Learning Ham and Spam with Rspamd

Rspamd does a pretty good job in catching spam. It does an even better job when trained with a bunch of spam and ham messages.

In order to do so you can feed ham and spam to rspamd using the rspamd client rspamd.

Simply point rspamc to the direcotries - most likely within your mail storarge on your mail server - where you have a collection of spam or ham messages.

For learning spam:

rspamc learn_spam /direcotry/to/your/spam/collection

For learning ham:

rspamc learn_ham /direcotry/to/your/ham/collection

In my setup I have only virtual users at /var/mail/vusers/ and the typical Spam direcotry of a user would be /var/mail/vusers/<username>/Maildir/junk/cur/

Learning spam and ham automatically

Rspamd has a feature to learn spam and ham automatically. In order to use it, you need to activate the autolearn section (a sample is provided in /etc/rspamd/statistic.conf). A good place to do that is by creating the file /etc/rspamd/local.d/classifier-bayes.conf.

It could look like this:

autolearn {
  spam_threshold = 6.0;
  junk_threshold = 4.0;
  ham_threshold = -0.5;
  check_balance = true;
  min_balance = 0.9;
  options {
    probability_check {
      spam_min = 0.92;
      ham_max = 0.08;
    }
    logging { enabled = false; }
  }
}

The Spam-, Junk- and Ham-Thresholds define the Scores at which point rspamd processes a message automatically and adds these messages to it’s Bayesian knowledge.
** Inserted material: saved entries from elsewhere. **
trigonal Ba₄Nb₂O₉ (barium niobium oxide) (P3̄c1) / r²SCAN / density 5.64 g/cm³ / energy above competing phases 88 meV/atom / cohesive energy 6.15 eV/atom
rhombohedral Y₃IrO₆ (yttrium iridium oxide) (R3̄) / r²SCAN / density 6.83 g/cm³ / energy above competing phases 78 meV/atom / cohesive energy 6.70 eV/atom
tetragonal magnesium diboride (I4₁/amd) / r²SCAN+rVV10 / density 2.73 g/cm³ / energy above competing phases 144 meV/atom / cohesive energy 4.85 eV/atom / states at Fermi level 0.17 per eV per atom; vs measured: MgB2 (P6/mmm): density = 2.57 g/cm³, cohesive energy = 323.3 kcal/mol (derived from formation enthalpy at 298 K)
Mg2Co3Si (P63/mmc) / r²SCAN / density 5.32 g/cm³ / energy above competing phases -27 meV/atom / cohesive energy 3.90 eV/atom / states at Fermi level 0.65 per eV per atom
cubic intermetallic YZr₂Sn (Fm3̄m) / r²SCAN+rVV10 / density 6.95 g/cm³ / energy above competing phases 415 meV/atom / cohesive energy 5.06 eV/atom / states at Fermi level 1.15 per eV per atom
monoclinic Ga₄SnO₈ (gallium tin oxide) (C2/m) / r²SCAN+rVV10 / density 5.86 g/cm³ / energy above competing phases 17 meV/atom / cohesive energy 5.04 eV/atom
Ti3GeO8 (C222) / r²SCAN / density 4.25 g/cm³ / energy above competing phases 29 meV/atom / cohesive energy 6.29 eV/atom
hexagonal intermetallic CaCdSn (P6̄2m) / r²SCAN / density 5.68 g/cm³ / energy above competing phases 15 meV/atom / cohesive energy 2.71 eV/atom / states at Fermi level 0.11 per eV per atom
triclinic Na₅Cu₃HAs₄O₁₆ (P1̄) / r²SCAN+U / density 4.00 g/cm³ / energy above competing phases -14 meV/atom
Cs3Rb(O2)4 (I-42m) / r²SCAN / density 3.48 g/cm³ / energy above competing phases 51 meV/atom / cohesive energy 3.03 eV/atom
orthorhombic NaMoN₂ (sodium molybdenum nitride) (Pbca) / r²SCAN / density 4.10 g/cm³ / energy above competing phases 68 meV/atom / cohesive energy 4.54 eV/atom / states at Fermi level 0.40 per eV per atom
rhombohedral ScSb₃S₆ (R3̄) / r²SCAN+rVV10 / density 3.89 g/cm³ / energy above competing phases 80 meV/atom / cohesive energy 3.80 eV/atom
1432 MHz, a ¹¹⁵In hyperfine coupling tensor principal component (smallest in magnitude) of 1394 MHz, a middle eigenvalue of the In-115 hyperfine matrix (ordered by magnitude) of 1397 MHz and a largest-magnitude eigenvalue of the In-115 hyperfine matrix of 1505 MHz.
LAK on r²SCAN geometries gives an In atom (neighbours O at 2.04, 2.05, 2.10 and 2.28 Å; nearest metal Ga at 3.07 Å; 2.33 Å from the defect) at an O vacancy holding one H (charge 0; as H on metal; the missing O was bonded to 3 In and 1 Ga; nearest metals In at 1.6 Å, Ga at 2.2 Å, In at 2.3 Å, In at 3.3 Å and Ga at 3.6 Å) in amorphous In-Ga-O with In:Ga = 1:1 (remark: not checked against measurements; a learned potential made the glass; the isotropic part lacks core polarization; this form is never the stable one in HSE06) a ¹¹⁵In Fermi contact hyperfine coupling of 655 MHz, a ¹¹⁵In hyperfine coupling tensor principal component (smallest in magnitude) of 605 MHz, a middle eigenvalue of the In-115 hyperfine matrix (ordered by magnitude) of 609 MHz and a largest-magnitude eigenvalue of the In-115 hyperfine matrix of 752 MHz.
LAK on r²SCAN geometries gives an In atom (neighbours O at 2.07, 2.09, 2.13, 2.21 and 2.39 Å; nearest metal In at 3.27 Å; 2.24 Å from the defect) at an O vacancy (charge +1; the missing O was bonded to 4 In; nearest metals In at 1.7 Å, In at 2.2 Å, In at 2.3 Å, In at 2.4 Å and Zn at 3.7 Å) in amorphous multicomponent oxide with In, Ga and Zn cations in a mole ratio of 5:1:6 (remark: not checked against measurements; a learned potential made the glass; it may ionize in a larger cell; the isotropic part lacks core polarization; this form is never the stable one in HSE06) a ¹¹⁵In Fermi contact hyperfine coupling of 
Q: What does HSE06 hybrid DFT give for a neutral vacancy on the palladium sublattice in AuPdSc$_2$ [P4/mmm] (32-atom supercell, elemental reference states) (remark: doubtful: it includes the strain energy of another functional's geometry)?
A: The ΔE$_f$ is 2.50 eV.

Q: What does r2SCAN meta-GGA give for a neutral N vacancy in ZrNbNO3 [P21] (24-atom cell, from the pure elements)?
A: The ΔE$_f$ is 3.15 eV.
DFT results

With r²SCAN, we obtain for monoclinic Ca3Y2TaN6 (space group C2/m, #12) an elastic constant (C46) of -1.5 GPa.
With r²SCAN, we obtain for orthorhombic Pd14AuSb (space group Amm2, #38) a resistivity times mean free path along worst axis of 19.4 ×10⁻¹⁶ Ω m² and a spin polarisation of current of 8 %.
With r²SCAN, we obtain for Ni11In5 (space group P2/m) a mean Bader basin volume (Ni) of 12.5 Å³ and a mean Bader basin volume (In) of 14.9 Å³.
Calculations on orthorhombic BaAl2Se2S2 (space group Cccm, #66) with r2SCAN + spin-orbit coupling yield a valence spin splitting of 0.00 meV, a valence spin splitting coefficient α of 0.00 eV Å, a conduction spin splitting of 0.00 meV and a conduction spin splitting coefficient α of 0.00 eV Å.
With r2SCAN+U, we obtain for orthorhombic Ba4CaCu2O6(CO3) (space group Amm2, #38) (remark: Its Cu is formally divalent, but has no moment here. Opposed spins weren't tried, and may lie lower and have a far wider gap, so this state and its values may be false) a mean Bader charge (Ba) of 1.57 e, a mean Bader charge (Ca) of 1.53 e, a mean Bader charge (Cu) of 0.82 e, a mean Bader charge (C) of 2.31 e and a mean Bader charge (O) of -1.30 e.
With r²SCAN, we obtain for monoclinic La2CoCuAg (space group P21/m, #11) a largest spin moment within a sphere of 1.52 μB.
Calculations on monoclinic Zr2OS3 (space group C2/m, #12) with HSE yield a theoretical band gap of 1.95 eV.
Calculations on Sc3Mg3IrGe2 (space group P-62m) with r²SCAN yield an absorption of a small sphere in water (400 to 700 nm) of 14 μm²/μm³ and an absorption of a small sphere in water (700 to 1350 nm) of 5.6 μm²/μm³.
With r²SCAN, we obtain for tetragonal Pd2TaAl (space group P4/mmm, #123) a quadrupole coupling size (Al) of 0.182 MHz and a highest NQR line (Al) of 0.054 MHz.
Calculations on hexagonal LaPd2In3 (space group P6/mmm, #191) with r²SCAN yield an electrons per atom (filled shells, La 5d) of 2.0, a band centre from the Fermi level (filled shells, La 5d) of -1.90 eV, an electrons per atom (filled shells, La 4f) of 0.1, a band centre from the Fermi level (filled shells, La 4f) of -1.57 eV, an electrons per atom (filled shells, Pd 4d) of 9.3 and a band centre from the Fermi level (filled shells, Pd 4d) of -3.00 eV.
Calculations on tetragonal Pd4Au3Zn (space group I4/mmm, #139) with r²SCAN yield a quadrupole coupling size (Zn) of 1.97 MHz and a highest NQR line (Zn) of 0.590 MHz.
With r²SCAN, we obtain for Ti2CoNiPt2Zn2 (space group P-4m2) a volume of 13.7 Å³ per atom.
With r²SCAN, we obtain for hexagonal Cs3Mn2H9 (space group P63/mmc, #194) an elastic constant (C11) of 22.3 GPa, an elastic constant (C12) of 10.7 GPa, an elastic constant (C13) of 6.2 GPa, an elastic constant (C33) of 23.3 GPa and an elastic constant (C44) of 6.4 GPa.
Calculations on tetragonal CaBi(AsO4)2 (space group I-4, #82) with r²SCAN yield an electrons per atom (filled shells, As 4p) of 1.2, a band centre from the Fermi level (filled shells, As 4p) of -4.88 eV, an electrons per atom (filled shells, O 2p) of 5.0 and a band centre from the Fermi level (filled shells, O 2p) of -2.55 eV.
Calculations on AgTaSe3 (space group Cmcm) with r²SCAN yield a colour CIELAB (L*) of 69, a colour CIELAB (a*) of 1, a colour CIELAB (b*) of -3 and a colour CIELAB (C*) of 3.
With r²SCAN, we obtain for Mn3Ir5 (space group Cmmm) a magnetisation of 0.22 T and a spin polarisation at Fermi level of 49 %.
Calculations on orthorhombic Sr3Zn4 (space group Cmcm, #63) with r²SCAN yield a formation energy of -0.20 eV per atom.
Calculations on triclinic C2H9ClFeN3O3S (space group P-1, #2) with r2SCAN+rVV10 yield a distance to the next valence band of 0.20 eV.
Calculations on orthorhombic ScIrGa4 (space group Cmcm, #63) with r²SCAN yield a states at the Fermi level of 0.31 per eV per atom.
Calculations on triclinic SrCu(SeO4)2 (space group P-1, #2) with r2SCAN+U yield a magnetic moment of 0.08 μB per atom.
Calculations on tetragonal CaNiBN (space group P4/nmm, #129) with r²SCAN yield a formation energy of -0.98 eV per atom.
With r²SCAN, we obtain for tetragonal MgAs2 (space group I4122, #98) an elastic constant (C11) of 52.0 GPa, an elastic constant (C12) of 38.8 GPa, an elastic constant (C13) of 29.2 GPa, an elastic constant (C33) of 89.3 GPa, an elastic constant (C44) of 26.8 GPa and an elastic constant (C66) of 33.8 GPa.
With r²SCAN, we obtain for hexagonal PdCd2Ga (space group P63/mmc, #194) an interband ε2 (3 eV) of 12 and an interband ε2 (5 eV) of 5.1.
With r²SCAN, we obtain for NpRhIr2B2 (space group Cmmm) a volume of 13.4 Å³ per atom.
Calculated properties

compound	case	theory	shortest bond length between an H atom of the adsorbate and an Ti atom of the surface [Å]	largest change in d(Ge–H) from the free to the adsorbed molecule [Å]
GeH4 adsorbate on a clean TiO2(101) substrate (anatase phase)	molecular adsorption, coverage 0.86 nm⁻²	r2SCAN+rVV10	2.30	0.017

What Spam and Ham is supposed to mean is pretty clear. Junk in this section is any mail, that is above the defined threshold and had it’s subject rewritten or a spam header added and has appeared positively flagged at least twice.

When check_balance is set to true, which is the defaul, rspamd stopps learning either ham or spam when the two are not balanced anymore, i.e. it stops learning spam when there are way more spam messages than ham messages. Or vice versa. With min_balance you can provide the ratio (1/min_balance) where rspamd stops learning. min_balance defaults to 0.9. With this default it stops learning when either spam or ham outgrows the other by 1/0.9=1.11, which means 11%.

In further options you can influence logging of the autolearning, disable the balance guard or change the defaults of the probability check. The Bayesian filter should be trained with messages that are in a more or less greyish zone between ham and spam. By default messages beneath a spam probability of 0,1 (ham_max) and above 0,9 (spam_min) will not be used for training.